Woodson v. North Carolina, 428 U.S. 280 (1976)

Woodson v. North Carolina


No. 75-5491


Argued March 31, 1976
Decided July 2, 1976
428 U.S. 280

CERTIORARI TO THE SUPREME COURT OF NORTH CAROLINA

Syllabus

Following this Court’s decision in Furman v. Georgia, 408 U.S. 238, the North Carolina law that previously had provided that in cases of first-degree murder the jury in its unbridled discretion could choose whether the convicted defendant should be sentenced to death or life imprisonment was changed to make the death penalty mandatory for that crime. Petitioners, whose convictions of first-degree murder and whose death sentences under the new statute were upheld by the Supreme Court of North Carolina, have challenged the statute’s constitutionality.

Held: The judgment is reversed insofar as it upheld the death sentences, and the case is remanded. Pp. 285-305; 305-306; 306.

287 N.C. 578, 215 S.E.2d 607, reversed and remanded.

MR. JUSTICE STEWART, MR. JUSTICE POWELL, and MR. JUSTICE STEVENS concluded that North Carolina’s mandatory death sentence statute violates the Eighth and Fourteenth Amendments. Pp. 285-305.

(a) The Eighth Amendment serves to assure that the State’s power to punish is "exercised within the limits of civilized standards," Trop v. Dulles, 356 U.S. 86, 100 (plurality opinion), and central to the application of the Amendment is a determination of contemporary standards regarding the infliction of punishment, Gregg v. Georgia, ante at 176-182. P. 288.

(b) Though, at the time the Eighth Amendment was adopted, all the States provided mandatory death sentences for specified offenses, the reaction of jurors and legislators to the harshness of those provisions has led to the replacement of automatic death penalty statutes with discretionary jury sentencing. The two crucial indicators of evolving standards of decency respecting the imposition of punishment in our society -- jury determinations and legislative enactments -- conclusively point to the repudiation of automatic death sentences.

The belief no longer prevails that every offense in a like legal category calls for an identical punishment without regard to the past life and habits of a particular offender,

Williams v. New York, 337 U.S. 241, 247. North Carolina’s mandatory death penalty statute for first-degree murder, which resulted from the state legislature’s adoption of the State Supreme Court’s analysis that Furman required the severance of the discretionary feature of the old law, is a constitutionally impermissible departure from contemporary standards respecting imposition of the unique and irretrievable punishment of death. Pp. 289-301.

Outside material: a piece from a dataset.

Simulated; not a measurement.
{"material": "amorphous Al₇₉La₁₄B₇ oxynitride with 10% N", "nominal_atomic_percent": {"Al": 32.53, "B": 2.88, "La": 5.76, "N": 5.88, "O": 52.94}, "how_its_cells_were_made": "The learned potential PET-MAD-S 1.6 cooled 6 melts of about 102 atoms (starting temperature 3200 to 3700 K) at 89 to 100 K/ps, with its pressure corrected to DFT's, to 45% of their starting temperature, and then to 300 K in a few ps. VASP, in r²SCAN+rVV10 without spin, then relaxed each glass's atoms and volume at 0 K. Springs kept the hot anions from pairing. So fast a quench leaves more disorder than a real glass has, and the composition may really crystallise or unmix.", "cell": "Number 6 of 6. One cell's values scatter about the glass's.", "atoms_in_the_cell": {"Al": 33, "B": 3, "La": 6, "N": 6, "O": 54}, "structure": {"method": "A learned potential's quench, last relaxed in r²SCAN+rVV10 by our DFT code.", "cubic_cell_side_angstrom": 10.75, "positions_angstrom": {"Al": [[1.91, 2.4, 0.17], [6.1, 7.7, 10.22], [9.26, 2.0, 4.43], [4.6, 6.51, 5.95], [9.35, 7.05, 6.61], [5.49, 3.76, 7.16], [9.65, 3.43, 9.98], [2.36, 6.14, 4.07], [9.77, 9.78, 4.3], [3.86, 10.58, 2.99], [6.56, 8.07, 7.51], [7.29, 8.12, 4.94], [6.97, 9.65, 2.19], [10.45, 6.14, 0.16], [8.21, 10.54, 6.7], [3.63, 2.34, 4.41], [7.49, 5.03, 5.17], [0.93, 4.89, 9.03], [2.61, 4.12, 2.14], [2.15, 10.55, 10.39], [10.09, 3.51, 2.17], [7.97, 5.66, 8.84], [0.98, 1.06, 2.65], [2.82, 10.67, 5.99], [10.57, 4.29, 5.4], [1.39, 7.81, 6.11], [2.95, 1.69, 7.82], [5.6, 4.15, 2.65], [7.41, 2.21, 0.76], [1.89, 9.16, 3.66], [0.51, 10.28, 7.86], [2.45, 4.95, 6.78], [10.61, 2.46, 7.52]], "B": [[6.51, 2.44, 4.93], [8.9, 0.52, 2.26], [7.9, 1.73, 8.69]], "La": [[8.85, 9.1, 9.92], [4.94, 4.6, 10.19], [2.8, 7.66, 8.97], [5.18, 0.29, 9.26], [4.47, 7.59, 2.06], [7.89, 6.43, 1.8]], "N": [[9.83, 1.52, 2.67], [9.68, 5.17, 9.44], [8.14, 7.26, 7.93], [0.64, 10.36, 3.8], [6.92, 8.51, 0.8], [9.21, 2.25, 8.67]], "O": [[9.55, 9.99, 7.71], [6.73, 3.52, 5.87], [9.04, 0.3, 5.27], [1.55, 9.5, 6.6], [1.15, 3.04, 2.12], [0.73, 4.11, 7.32], [5.43, 10.42, 2.41], [3.6, 9.6, 10.26], [4.95, 7.45, 7.4], [9.64, 7.63, 0.53], [2.84, 9.3, 2.21], [6.59, 6.57, 5.57], [6.37, 8.99, 9.0], [2.38, 5.81, 2.37], [10.1, 5.23, 1.61], [9.11, 8.2, 5.08], [3.18, 3.55, 0.6], [10.13, 2.6, 5.87], [1.4, 0.79, 0.9], [2.89, 1.29, 3.16], [4.03, 6.72, 4.29], [6.97, 9.29, 6.24], [7.52, 2.06, 4.18], [5.26, 1.95, 4.88], [0.96, 9.66, 9.43], [9.76, 3.8, 3.87], [2.7, 5.01, 8.54], [2.77, 1.77, 5.87], [1.24, 6.3, 10.14], [4.5, 6.99, 10.34], [6.99, 4.8, 3.52], [4.49, 2.63, 8.08], [3.4, 9.82, 4.59], [1.39, 7.62, 4.36], [3.69, 0.05, 7.5], [2.79, 1.38, 9.66], [7.03, 6.15, 10.27], [9.14, 5.43, 5.8], [4.26, 4.74, 6.31], [1.56, 4.87, 5.09], [0.22, 7.17, 7.15], [0.71, 3.31, 9.99], [1.09, 1.21, 7.72], [7.03, 1.91, 9.8], [7.31, 0.9, 7.73], [5.38, 5.54, 1.62], [6.03, 3.01, 1.38], [3.93, 3.75, 3.35], [8.7, 10.0, 2.85], [7.91, 0.59, 1.28], [6.75, 8.22, 3.34], [2.72, 6.76, 6.52], [6.57, 4.6, 8.27], [8.89, 3.15, 0.78]]}}, "density": {"method": "The volume that VASP's r²SCAN+rVV10 gave after the learned potential's quench.", "known_error": "It was 4% from the measured density (root mean square) in 45 oxide glasses and dense films.", "g_per_cm3": 3.61}, "thermal_conductivity": {"method": "Calculated by the harmonic theory of Allen and Feldman, in r²SCAN+rVV10 without spin, by our plane-wave PAW DFT code. That relaxed the cell's atoms again at its volume, to 0.003 eV/Å, and found its force constants by perturbation theory, at 500 eV and Γ. They were interpolated to 4×4×4 wavevectors, with the long-ranged forces of the Born charges. A mode's diffusivity sums its couplings to the others by the heat flux, and we gave that sum's delta function a Gaussian's standard deviation of 1.4 meV, which is four spacings of the lower half of the modes. The modes have Bose–Einstein statistics, and the structure is frozen at every temperature. Anharmonicity, the long free paths of sound waves, any electrons' heat and a film's interfaces are left out.", "known_error": "It usually reads low, and it failed its check on films. For about 55 bulk oxide glasses at room temperature, it gave a median 0.8 of the measured value, and 0.65 to 1.1 for eight in ten. About a quarter of those were measured as diffusivities, which we multiplied by our own heat capacities. For 19 oxide and nitride films the median was 0.8 too, but that range was 0.5 to 1.6, and it predicted the changes between one laboratory's films no better than assuming none. In–Zn and In–Ga–Zn oxides read 0.45 to 0.75, and no oxide of Hf or Zr could be checked. Other temperatures are nearly unchecked, and the cold values can be much lower still, as Si₃N₄'s was at 100 K.", "at_300_k_w_per_m_k": 1.02, "along_x_y_and_z_at_300_k_w_per_m_k": [1.01, 0.948, 1.1], "by_temperature_w_per_m_k": {"100 K": 0.42, "150 K": 0.642, "200 K": 0.809, "250 K": 0.931, "300 K": 1.02, "400 K": 1.13, "500 K": 1.2, "600 K": 1.24}}, "dielectric_response": {"method": "Perturbation theory in r²SCAN+rVV10 by our DFT code, on a shifted 2×2×2 mesh, with the ions' part from the harmonic modes at Γ. One soft mode can dominate that part in a cell.", "known_error": "These weren't themselves checked against measurements. In 356 oxide cells both constants were a median 2% above those of a method in VASP, whose static constant erred by about 25% against measured oxides. That one was 1.6 to 1.8 times too high for five of nine films with much La or Zr, and only 0.4 to 0.6 of the four highest measured constants, those of Nb₂O₅, SrTa₂O₆, LaLuO₃ and a bismuth borate.", "electronic_dielectric_constant": 3.12, "static_dielectric_constant": 10.8, "mean_born_charges_e": {"Al": 2.69, "B": 2.06, "La": 3.85, "N": -2.2, "O": -1.94}}, "run_times": ["r²SCAN+rVV10 relaxation, perturbation theory with a field and Allen–Feldman sums in our DFT code (102 atoms): 374 s on 16 vCPUs (AMD EPYC)."]}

(c) The North Carolina statute fails to provide a constitutionally tolerable response to Furman’s rejection of unbridled jury discretion in the imposition of capital sentences. Central to the limited holding in that case was the conviction that vesting a jury with standardless sentencing power violated the Eighth and Fourteenth Amendments, yet that constitutional deficiency is not eliminated by the mere formal removal of all sentencing power from juries in capital cases. In view of the historic record, it may reasonably be assumed that many juries under mandatory statutes will continue to consider the grave consequences of a conviction in reaching verdict. But the North Carolina statute provides no standards to guide the jury in determining which murderers shall live and which shall die. Pp. 302-303.

(d) The respect for human dignity underlying the Eighth Amendment, Trop v. Dulles, supra at 100 (plurality opinion), requires consideration of aspects of the character of the individual offender and the circumstances of the particular offense as a constitutionally indispensable part of the process of imposing the ultimate punishment of death. The North Carolina statute impermissibly treats all persons convicted of a designated offense not as uniquely individual human beings, but as members of a faceless, undifferentiated mass to be subjected to the blind infliction of the death penalty. Pp. 303-305.

MR. JUSTICE BRENNAN concurred in the judgment for the reasons stated in his dissenting opinion in Gregg v. Georgia, ante, p. 227. P. 305.

MR. JUSTICE MARSHALL, being of the view that death is a cruel and unusual punishment forbidden by the Eighth and Fourteenth Amendments, concurred in the judgment. Gregg v. Georgia, ante, p. 231 (MARSHALL, J., dissenting). P. 306.

Judgment of the Court, and opinion of STEWART, POWELL, and STEVENS, JJ., announced by STEWART, J. BRENNAN, J., post, p. 305, and MARSHALL, J., post, p. 306, filed statements concurring in the judgment. WHITE, J., filed a dissenting opinion, in which BURGER, C.J., and REHNQUIST, J., joined, post, p. 306. BLACKMUN, J., filed a dissenting statement, post, p. 307. REHNQUIST, J., filed a dissenting opinion, post, p. 308.